Shopkick, Simon Properties Planning Location Based Coupons
Shoppers will receive rewards and coupons from retailers based on their location via speakers that project inaudible, coded sound to smartphone microphones.
Mall retailers are hoping to entice shoppers to walk into their stores by arming them with mobile rewards and coupons on their smartphones. The country's largest mall operator, Simon Property Group, of Indianapolis, Ind., which owns 370 shopping centers nationwide, is partnering with tech start-up Shopkick, to deliver ads and coupons to shoppers by the end of August.
The mobile marketing initiative will start with 25 malls in New York, Chicago, Southern California and the San Francisco Bay area, Simon Property said.

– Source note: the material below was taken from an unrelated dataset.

groups join and leave", "bonds_to_form": ["H125–H126"], "bonds_to_break": ["Ga6–H125", "Ga3–H126"]}, "outcome": "One saddle was found on the path.", "values": [{"quantity": "barrier", "definition": "The energy of the saddle less that of the surface before the step.", "eV": {"r²SCAN+rVV10": 2.53, "HSE06-D3(BJ)": 2.65, "rev-vdW-DF2": 2.38, "RPBE": 2.32, "ωB97M-V": 2.85}, "agreement": "The slab's 4 methods with dispersion span 0.47 eV, or 19% of r²SCAN+rVV10's value.", "zero_point_term_to_add_eV": {"r²SCAN+rVV10": -0.09}}, {"quantity": "reverse barrier", "definition": "The energy of the saddle less that of the path's end.", "eV": {"r²SCAN+rVV10": 0.38, "HSE06-D3(BJ)": 0.37, "rev-vdW-DF2": 0.33, "RPBE": 0.31, "ωB97M-V": 0.43}, "agreement": "The slab's 4 methods with dispersion span 0.10 eV, or 26% of r²SCAN+rVV10's value.", "zero_point_term_to_add_eV": {"r²SCAN+rVV10": -0.03}}, {"quantity": "reaction energy", "definition": "The energy of the products apart less that of the surface before the step. It's negative where the step releases energy. The surface after is the lowest of 2 relaxed forms.", "eV": {"r²SCAN+rVV10": 2.4, "HSE06-D3(BJ)": 2.56, "rev-vdW-DF2": 2.23, "RPBE": 1.98, "ωB97M-V": 2.7}, "agreement": "The slab's 4 methods with dispersion agree on the sign, and span 0.47 eV, or 20% of r²SCAN+rVV10's value. RPBE, without dispersion, has the same sign as r²SCAN+rVV10.", "zero_point_term_to_add_eV": {"r²SCAN+rVV10": -0.15}}, {"quantity": "reaction energy before anything leaves", "definition": "The energy of the path's end less that of the surface before the step.", "eV": {"r²SCAN+rVV10": 2.14, "HSE06-D3(BJ)": 2.28, "rev-vdW-DF2": 2.05, "RPBE": 2.0, "ωB97M-V": 2.42}, "agreement": "The slab's 4 methods with dispersion agree on the sign, and span 0.37 eV, or 17% of r²SCAN+rVV10's value. RPBE, without dispersion, has the same sign as r²SCAN+rVV10.", "zero_point_term_to_add_eV": {"r²SCAN+rVV10": -0.05}}, {"quantity": "desorption energy of what leaves", "definition": "The energy of the products apart less that of the path's end. It includes the surface's relaxation afterwards, and no barrier to it was searched for.", "eV": {"r²SCAN+rVV10": 0.26, "HSE06-D3(BJ)": 0.28, "rev-vdW-DF2": 0.18, "RPBE": -0.02, "ωB97M-V": 0.28}, "agreement": "The slab's 4 methods with dispersion agree on the sign, and span 0.10 eV, or 38% of r²SCAN+rVV10's value.", "zero_point_term_to_add_eV": {"r²SCAN+rVV10": -0.09}}], "rate_constants": {"about": "log₁₀ of rates in s⁻¹ over one saddle at one site, by harmonic transition-state theory. Each takes its method's energies, and r²SCAN+rVV10's quantum vibrations of the atoms that the zero-point terms cover, with those under 50 cm⁻¹ raised to that. The spread is that of the methods with dispersion. It isn't the whole error, since tunnelling, other paths, anharmonic motion and the other atoms' entropy are left out. None is given where a barrier is too low for the theory, or from a molecule that the method binds by under 3kT. They haven't been checked against measurements, and aren't rates of growth or etching.", "tables": [{"of": "From the surface before the step over the saddle.", "rates": [{"celsius": 700, "log10_per_second": {"r²SCAN+rVV10": 1.5, "HSE06-D3(BJ)": 0.8, "rev-vdW-DF2": 2.2, "RPBE": 2.6, "ωB97M-V": -0.2}, "spread_in_decades": 2.4}, {"celsius": 900, "log10_per_second": {"r²SCAN+rVV10": 3.7, "HSE06-D3(BJ)": 3.2, "rev-vdW-DF2": 4.4, "RPBE": 4.6, "ωB97M-V": 2.3}, "spread_in_decades": 2.1}, {"celsius": 1100, "log10_per_second": {"r²SCAN+rVV10": 5.3, "HSE06-D3(BJ)": 4.9, "rev-vdW-DF2": 5.9, "RPBE": 6.1, "ωB97M-V": 4.1}, "spread_in_decades": 1.8}]}]}, "states": {"about": "All of these are r²SCAN+rVV10's, unless a key names another method. An atom's number is its place in the cell, and a bonded neighbour is any atom within about 1.3 times the sum of the covalent radii, which at a saddle can be a mere contact. Energies count from the surface before the step, with any arriving gas far away. An imaginary wavenumber is from DFT's curvature along a direction that the optimiser's model gave, so its size is a lower limit. Stiff vibrations are the harmonic ones above 1300 cm⁻¹, of the atoms around the reacting bonds alone. Atoms' moments are Hirshfeld's. A slab's gap and edges are those of the whole thin slab at its k-points, surface states and underside included, so they aren't the material's own. Those points omit Γ, so they can overstate even the slab's gap, and serve only to compare states. Where a molecule has no bound empty level, its LUMO is a state of its box. The dipole is the whole cell's, and is positive where its positive end is on top.", "in_order": [{"state": "the surface before the step", "is": "a minimum", "energy_eV": 0.0, "lengths_Å": {"H125–H126": 3.21, "Ga6–H125": 1.54, "Ga3–H126": 1.54}, "stiff_vibrations_per_cm": [2005, 2013], "bonded_neighbours_Å": {"Ga3": "H126 1.54, N17 1.97, N13 1.99, N15 1.99", "Ga6": "H125 1.54, N17 1.97, N16 1.99, N20 1.99", "H125": "Ga6 1.54", "H126": "Ga3 1.54"}, "bader_charges_e": {"Ga3": 1.48, "Ga6": 1.48, "H125": -0.36, "H126": -0.36}, "gap_eV": {"r²SCAN+rVV10": 3.54, "HSE06-D3(BJ)": 4.44}, "band_edges_from_the_vacuum_eV": {"r²SCAN+rVV10": {"highest_filled": -7.64, "lowest_empty": -4.1}, "HSE06-D3(BJ)": {"highest_filled": -8.15, "lowest_empty": -3.72}}, "dipole_e_Å": 0.35}, {"state": "the path's start", "is": "a minimum", "energy_eV": 0.0, "lengths_Å":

Consumers can already "check in" at restaurants, retail stores and other physical businesses to accumulate virtual points with applications such as Foursquare and Loopt, which use Global Positioning System technology to figure out a user's location. Instead of using GPS, though, Shopkick's application depends on small speakers that retailers need to install at the entrance to their stores or mall. Cell phone microphones will pick up an inaudible sound emitted by the speakers. The store is identified by a code contained in the sound and automatically checks in a customer coming through the door.
Because the sound doesn't travel too far, Shopkick's transmitter system guarantees that customers are in the store, according to Cyriac Roeding, co-founder and CEO of Shopkick. Generic offers will be given out initially, but the more frequently customers use Shopkick, their preferences will be tracked by the technology and they will receive more customized offers.
The Shopkick app is available for iPhones and Android devices. Customers need to give the cashier their mobile phone number in order to redeem their coupon. While some customers may have balk at giving out their cell phone number to redeem their coupons, Mikael Thygesen, Simon Property's chief marketing officer, called the program a win-win for both retailers and shoppers.
According to a Forrester Research study done about a year ago, smartphones were being used primarily for texting, checking news sites and playing games. Less than 20% of web shoppers had smartphones and only 30% of them were using their devices to make purchases.
Macy's will also test the app in over 150 stores in New York and San Francisco, the retailer said. Best Buy is also planning to launch the program in markets including San Francisco.